ASSIGNMENT: According to the web page about using a buffer when allocating relocations, from what size to what size are peak allocations reduced when linking chrome?

TEXT FOR ANALYSIS:

This is an archive of the discontinued LLVM Phabricator instance.

Paths

Table of Contentst

-
ELF/
8
Writer.cpp

Differential D46145

Use a buffer when allocating relocations
Needs ReviewPublic

Authored by • espindola on Apr 26 2018, 2:39 PM.

Download Raw Diff

Details

Reviewers

ruiu
grimar

Summary

This reduces peak allocations from 564.2 to 545.7 MB when linking chrome.

Diff Detail

Event Timeline

• espindola created this revision.Apr 26 2018, 2:39 PM

Herald added subscribers: arichardson, emaste. · View Herald TranscriptApr 26 2018, 2:39 PM

• espindola edited the summary of this revision. (Show Details)Apr 26 2018, 2:42 PM

This seems a bit tricky. Doesn't shrink_to_fit work?

In D46145#1080123, @ruiu wrote:

This seems a bit tricky. Doesn't shrink_to_fit work?

At least on linux with libstdc++ it doesn't seem to move the data to a smaller buffer. I still get a peak of 564.2 with it.

Does your code make this part of code faster? It reduces memory allocation but it does extra memcpy, so I'm wondering.

INFORMATION SUPPLIED:
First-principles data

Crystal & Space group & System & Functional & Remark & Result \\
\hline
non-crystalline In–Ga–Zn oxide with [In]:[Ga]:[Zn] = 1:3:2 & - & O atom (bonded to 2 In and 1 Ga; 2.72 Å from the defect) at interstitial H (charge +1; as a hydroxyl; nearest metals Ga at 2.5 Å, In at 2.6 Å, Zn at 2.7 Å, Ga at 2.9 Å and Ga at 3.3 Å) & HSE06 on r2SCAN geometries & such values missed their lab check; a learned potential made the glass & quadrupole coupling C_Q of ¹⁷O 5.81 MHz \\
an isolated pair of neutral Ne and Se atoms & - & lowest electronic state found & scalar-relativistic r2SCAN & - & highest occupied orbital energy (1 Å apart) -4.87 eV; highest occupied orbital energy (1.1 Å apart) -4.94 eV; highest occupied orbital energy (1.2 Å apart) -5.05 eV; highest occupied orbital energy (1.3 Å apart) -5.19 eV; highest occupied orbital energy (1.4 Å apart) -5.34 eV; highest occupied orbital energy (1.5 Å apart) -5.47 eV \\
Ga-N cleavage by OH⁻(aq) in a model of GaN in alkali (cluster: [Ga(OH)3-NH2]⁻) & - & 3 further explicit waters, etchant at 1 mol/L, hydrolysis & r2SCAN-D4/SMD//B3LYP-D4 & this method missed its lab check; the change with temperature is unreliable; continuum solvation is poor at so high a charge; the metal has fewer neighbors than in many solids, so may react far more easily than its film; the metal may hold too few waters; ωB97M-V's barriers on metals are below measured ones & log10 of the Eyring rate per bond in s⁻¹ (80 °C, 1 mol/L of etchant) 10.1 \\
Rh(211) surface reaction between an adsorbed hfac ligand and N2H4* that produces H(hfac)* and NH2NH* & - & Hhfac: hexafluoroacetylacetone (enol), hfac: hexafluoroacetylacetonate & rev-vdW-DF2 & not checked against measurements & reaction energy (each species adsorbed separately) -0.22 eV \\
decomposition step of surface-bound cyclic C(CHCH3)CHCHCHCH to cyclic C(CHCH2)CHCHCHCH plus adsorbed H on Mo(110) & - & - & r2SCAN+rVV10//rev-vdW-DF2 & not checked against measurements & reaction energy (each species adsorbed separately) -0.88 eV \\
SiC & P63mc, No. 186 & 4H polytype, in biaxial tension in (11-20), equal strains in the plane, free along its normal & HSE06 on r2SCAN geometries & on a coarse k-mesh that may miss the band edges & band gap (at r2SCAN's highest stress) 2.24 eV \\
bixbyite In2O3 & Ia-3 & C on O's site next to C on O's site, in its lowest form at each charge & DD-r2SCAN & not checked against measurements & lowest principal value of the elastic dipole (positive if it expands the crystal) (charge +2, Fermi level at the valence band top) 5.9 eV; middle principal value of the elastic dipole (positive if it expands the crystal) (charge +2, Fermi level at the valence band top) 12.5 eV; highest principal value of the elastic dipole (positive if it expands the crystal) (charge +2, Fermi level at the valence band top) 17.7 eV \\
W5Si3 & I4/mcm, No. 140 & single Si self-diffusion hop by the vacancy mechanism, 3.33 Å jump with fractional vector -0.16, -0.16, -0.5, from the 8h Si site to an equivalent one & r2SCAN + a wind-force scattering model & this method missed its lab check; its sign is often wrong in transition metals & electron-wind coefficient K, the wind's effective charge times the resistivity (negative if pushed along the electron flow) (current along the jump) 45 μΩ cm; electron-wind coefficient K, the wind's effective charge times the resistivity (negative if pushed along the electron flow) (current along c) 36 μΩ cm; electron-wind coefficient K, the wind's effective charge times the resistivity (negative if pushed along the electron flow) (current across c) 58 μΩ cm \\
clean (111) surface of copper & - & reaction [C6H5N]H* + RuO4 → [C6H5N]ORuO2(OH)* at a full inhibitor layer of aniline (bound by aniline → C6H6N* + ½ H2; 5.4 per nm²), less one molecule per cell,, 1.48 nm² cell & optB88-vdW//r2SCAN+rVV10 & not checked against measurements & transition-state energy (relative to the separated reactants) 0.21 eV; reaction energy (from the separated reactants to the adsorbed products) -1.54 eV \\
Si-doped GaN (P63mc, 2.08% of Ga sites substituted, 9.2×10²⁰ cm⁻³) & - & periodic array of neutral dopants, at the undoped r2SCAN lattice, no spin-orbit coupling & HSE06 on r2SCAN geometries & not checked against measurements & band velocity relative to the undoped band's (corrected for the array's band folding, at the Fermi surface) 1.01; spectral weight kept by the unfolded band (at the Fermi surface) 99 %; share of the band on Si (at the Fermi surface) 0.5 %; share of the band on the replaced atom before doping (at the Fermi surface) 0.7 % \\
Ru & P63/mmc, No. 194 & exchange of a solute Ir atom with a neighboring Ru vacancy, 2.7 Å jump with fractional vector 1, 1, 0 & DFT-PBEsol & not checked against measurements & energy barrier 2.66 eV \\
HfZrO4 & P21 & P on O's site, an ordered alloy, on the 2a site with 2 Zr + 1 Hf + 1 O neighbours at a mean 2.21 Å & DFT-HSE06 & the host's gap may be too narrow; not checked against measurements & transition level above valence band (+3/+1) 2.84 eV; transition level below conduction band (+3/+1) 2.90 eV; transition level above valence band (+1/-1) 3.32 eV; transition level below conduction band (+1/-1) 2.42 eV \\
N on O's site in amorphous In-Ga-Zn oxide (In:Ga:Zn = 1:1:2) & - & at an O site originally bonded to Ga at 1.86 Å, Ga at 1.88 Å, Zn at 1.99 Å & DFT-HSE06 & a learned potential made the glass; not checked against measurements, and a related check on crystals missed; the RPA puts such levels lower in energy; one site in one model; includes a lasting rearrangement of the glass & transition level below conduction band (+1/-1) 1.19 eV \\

...

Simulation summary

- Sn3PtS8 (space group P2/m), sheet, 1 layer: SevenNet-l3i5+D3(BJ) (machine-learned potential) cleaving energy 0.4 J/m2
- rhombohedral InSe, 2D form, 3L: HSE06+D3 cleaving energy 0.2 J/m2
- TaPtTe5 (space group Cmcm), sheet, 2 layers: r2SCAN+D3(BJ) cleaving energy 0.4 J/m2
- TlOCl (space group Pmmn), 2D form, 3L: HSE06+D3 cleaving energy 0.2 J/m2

PROBLEM SOLUTION: From 564.2 to 545.7 MB.